## Task brief
Work through the data line by line, gathering every line that has the word "strain".

[Dataset entries]
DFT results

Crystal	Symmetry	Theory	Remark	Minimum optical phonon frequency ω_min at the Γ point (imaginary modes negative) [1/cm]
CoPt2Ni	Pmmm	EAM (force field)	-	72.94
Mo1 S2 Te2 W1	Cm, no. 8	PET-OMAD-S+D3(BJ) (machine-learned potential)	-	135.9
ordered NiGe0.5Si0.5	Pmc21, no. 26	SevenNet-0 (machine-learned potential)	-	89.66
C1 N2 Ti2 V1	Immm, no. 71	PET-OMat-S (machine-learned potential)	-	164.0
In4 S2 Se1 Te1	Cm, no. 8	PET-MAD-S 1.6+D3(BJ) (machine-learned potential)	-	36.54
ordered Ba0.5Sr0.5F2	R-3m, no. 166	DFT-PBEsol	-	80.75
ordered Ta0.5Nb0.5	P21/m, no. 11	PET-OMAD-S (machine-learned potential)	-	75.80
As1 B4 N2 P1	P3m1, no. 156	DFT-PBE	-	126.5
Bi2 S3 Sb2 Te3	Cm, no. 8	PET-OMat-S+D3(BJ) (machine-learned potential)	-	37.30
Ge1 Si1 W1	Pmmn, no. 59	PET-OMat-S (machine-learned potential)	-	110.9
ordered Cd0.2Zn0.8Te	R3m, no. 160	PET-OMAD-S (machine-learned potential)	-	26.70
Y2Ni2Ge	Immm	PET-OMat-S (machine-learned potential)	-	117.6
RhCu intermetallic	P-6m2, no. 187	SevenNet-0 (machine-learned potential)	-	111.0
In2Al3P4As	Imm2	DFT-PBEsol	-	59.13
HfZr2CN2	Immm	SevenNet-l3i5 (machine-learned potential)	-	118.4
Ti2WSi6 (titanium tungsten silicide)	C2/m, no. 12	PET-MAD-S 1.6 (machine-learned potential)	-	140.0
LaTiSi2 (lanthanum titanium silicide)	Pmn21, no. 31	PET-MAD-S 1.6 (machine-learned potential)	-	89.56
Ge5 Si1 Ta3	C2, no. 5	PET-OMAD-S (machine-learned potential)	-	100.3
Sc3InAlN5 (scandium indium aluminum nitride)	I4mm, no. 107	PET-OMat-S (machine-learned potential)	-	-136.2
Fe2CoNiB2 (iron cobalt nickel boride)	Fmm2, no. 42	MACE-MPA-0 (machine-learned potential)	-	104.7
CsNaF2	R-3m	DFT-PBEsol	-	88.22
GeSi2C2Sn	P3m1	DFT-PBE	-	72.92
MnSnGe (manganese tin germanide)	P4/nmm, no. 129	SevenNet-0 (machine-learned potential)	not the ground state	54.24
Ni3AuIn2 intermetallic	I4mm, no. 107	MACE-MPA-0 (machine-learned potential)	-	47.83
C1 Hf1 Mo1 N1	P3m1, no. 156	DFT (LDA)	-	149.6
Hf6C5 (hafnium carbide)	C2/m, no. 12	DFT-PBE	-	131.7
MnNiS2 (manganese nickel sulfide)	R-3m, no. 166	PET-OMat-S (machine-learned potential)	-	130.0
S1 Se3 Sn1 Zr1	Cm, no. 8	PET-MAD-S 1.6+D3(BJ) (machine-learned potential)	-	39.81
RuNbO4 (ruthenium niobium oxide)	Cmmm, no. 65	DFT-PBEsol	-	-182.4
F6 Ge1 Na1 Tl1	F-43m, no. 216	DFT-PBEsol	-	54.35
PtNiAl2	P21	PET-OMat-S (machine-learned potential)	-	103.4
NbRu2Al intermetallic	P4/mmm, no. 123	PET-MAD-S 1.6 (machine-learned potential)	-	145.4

==

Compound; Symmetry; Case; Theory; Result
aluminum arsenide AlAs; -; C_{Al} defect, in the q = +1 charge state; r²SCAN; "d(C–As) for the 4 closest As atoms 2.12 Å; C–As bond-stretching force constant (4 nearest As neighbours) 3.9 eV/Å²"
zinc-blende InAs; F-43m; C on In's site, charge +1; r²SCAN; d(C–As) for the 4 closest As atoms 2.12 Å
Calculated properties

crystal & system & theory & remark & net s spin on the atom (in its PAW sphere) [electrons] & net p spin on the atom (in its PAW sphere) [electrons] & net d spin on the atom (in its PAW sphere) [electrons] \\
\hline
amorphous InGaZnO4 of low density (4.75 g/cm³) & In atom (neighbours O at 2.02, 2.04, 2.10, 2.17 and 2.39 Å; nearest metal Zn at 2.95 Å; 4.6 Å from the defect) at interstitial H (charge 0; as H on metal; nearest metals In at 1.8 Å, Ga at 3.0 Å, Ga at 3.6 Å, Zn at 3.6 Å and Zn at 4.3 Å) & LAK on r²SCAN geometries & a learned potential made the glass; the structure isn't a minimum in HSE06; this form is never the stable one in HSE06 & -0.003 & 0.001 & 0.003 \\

---

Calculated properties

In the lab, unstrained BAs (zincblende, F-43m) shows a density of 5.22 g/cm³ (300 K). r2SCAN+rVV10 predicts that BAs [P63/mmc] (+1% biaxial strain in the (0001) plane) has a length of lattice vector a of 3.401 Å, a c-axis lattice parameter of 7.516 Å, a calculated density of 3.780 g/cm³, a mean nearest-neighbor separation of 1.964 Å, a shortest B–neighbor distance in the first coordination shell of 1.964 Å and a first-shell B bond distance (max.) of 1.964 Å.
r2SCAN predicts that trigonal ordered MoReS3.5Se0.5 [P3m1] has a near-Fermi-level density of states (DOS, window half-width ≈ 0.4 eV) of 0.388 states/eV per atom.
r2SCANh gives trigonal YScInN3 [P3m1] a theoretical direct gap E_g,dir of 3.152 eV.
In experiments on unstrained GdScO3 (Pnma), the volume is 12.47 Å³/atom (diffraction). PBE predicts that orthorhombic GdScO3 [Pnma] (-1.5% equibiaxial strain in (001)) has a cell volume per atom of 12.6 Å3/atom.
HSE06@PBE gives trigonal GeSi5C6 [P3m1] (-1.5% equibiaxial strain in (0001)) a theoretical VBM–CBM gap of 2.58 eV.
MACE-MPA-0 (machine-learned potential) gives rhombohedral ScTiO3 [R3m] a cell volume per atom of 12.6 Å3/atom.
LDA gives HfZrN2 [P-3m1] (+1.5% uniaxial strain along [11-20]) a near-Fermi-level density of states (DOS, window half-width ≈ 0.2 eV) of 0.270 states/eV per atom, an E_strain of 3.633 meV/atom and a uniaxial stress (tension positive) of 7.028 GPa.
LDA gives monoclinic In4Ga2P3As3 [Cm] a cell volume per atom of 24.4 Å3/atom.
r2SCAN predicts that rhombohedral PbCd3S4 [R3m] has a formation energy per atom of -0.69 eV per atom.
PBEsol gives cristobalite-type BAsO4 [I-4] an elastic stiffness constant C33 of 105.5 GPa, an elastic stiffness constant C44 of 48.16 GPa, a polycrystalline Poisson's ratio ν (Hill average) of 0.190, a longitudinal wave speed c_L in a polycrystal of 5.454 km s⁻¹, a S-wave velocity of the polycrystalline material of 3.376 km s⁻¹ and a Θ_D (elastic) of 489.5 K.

## Your solution
In the lab, unstrained BAs (zincblende, F-43m) shows a density of 5.22 g/cm³ (300 K). r2SCAN+rVV10 predicts that BAs [P63/mmc] (+1% biaxial strain in the (0001) plane) has a length of lattice vector a of 3.401 Å, a c-axis lattice parameter of 7.516 Å, a calculated density of 3.780 g/cm³, a mean nearest-neighbor separation of 1.964 Å, a shortest B–neighbor distance in the first coordination shell of 1.964 Å and a first-shell B bond distance (max.) of 1.964 Å.
In experiments on unstrained GdScO3 (Pnma), the volume is 12.47 Å³/atom (diffraction). PBE predicts that orthorhombic GdScO3 [Pnma] (-1.5% equibiaxial strain in (001)) has a cell volume per atom of 12.6 Å3/atom.
HSE06@PBE gives trigonal GeSi5C6 [P3m1] (-1.5% equibiaxial strain in (0001)) a theoretical VBM–CBM gap of 2.58 eV.
LDA gives HfZrN2 [P-3m1] (+1.5% uniaxial strain along [11-20]) a near-Fermi-level density of states (DOS, window half-width ≈ 0.2 eV) of 0.270 states/eV per atom, an E_strain of 3.633 meV/atom and a uniaxial stress (tension positive) of 7.028 GPa.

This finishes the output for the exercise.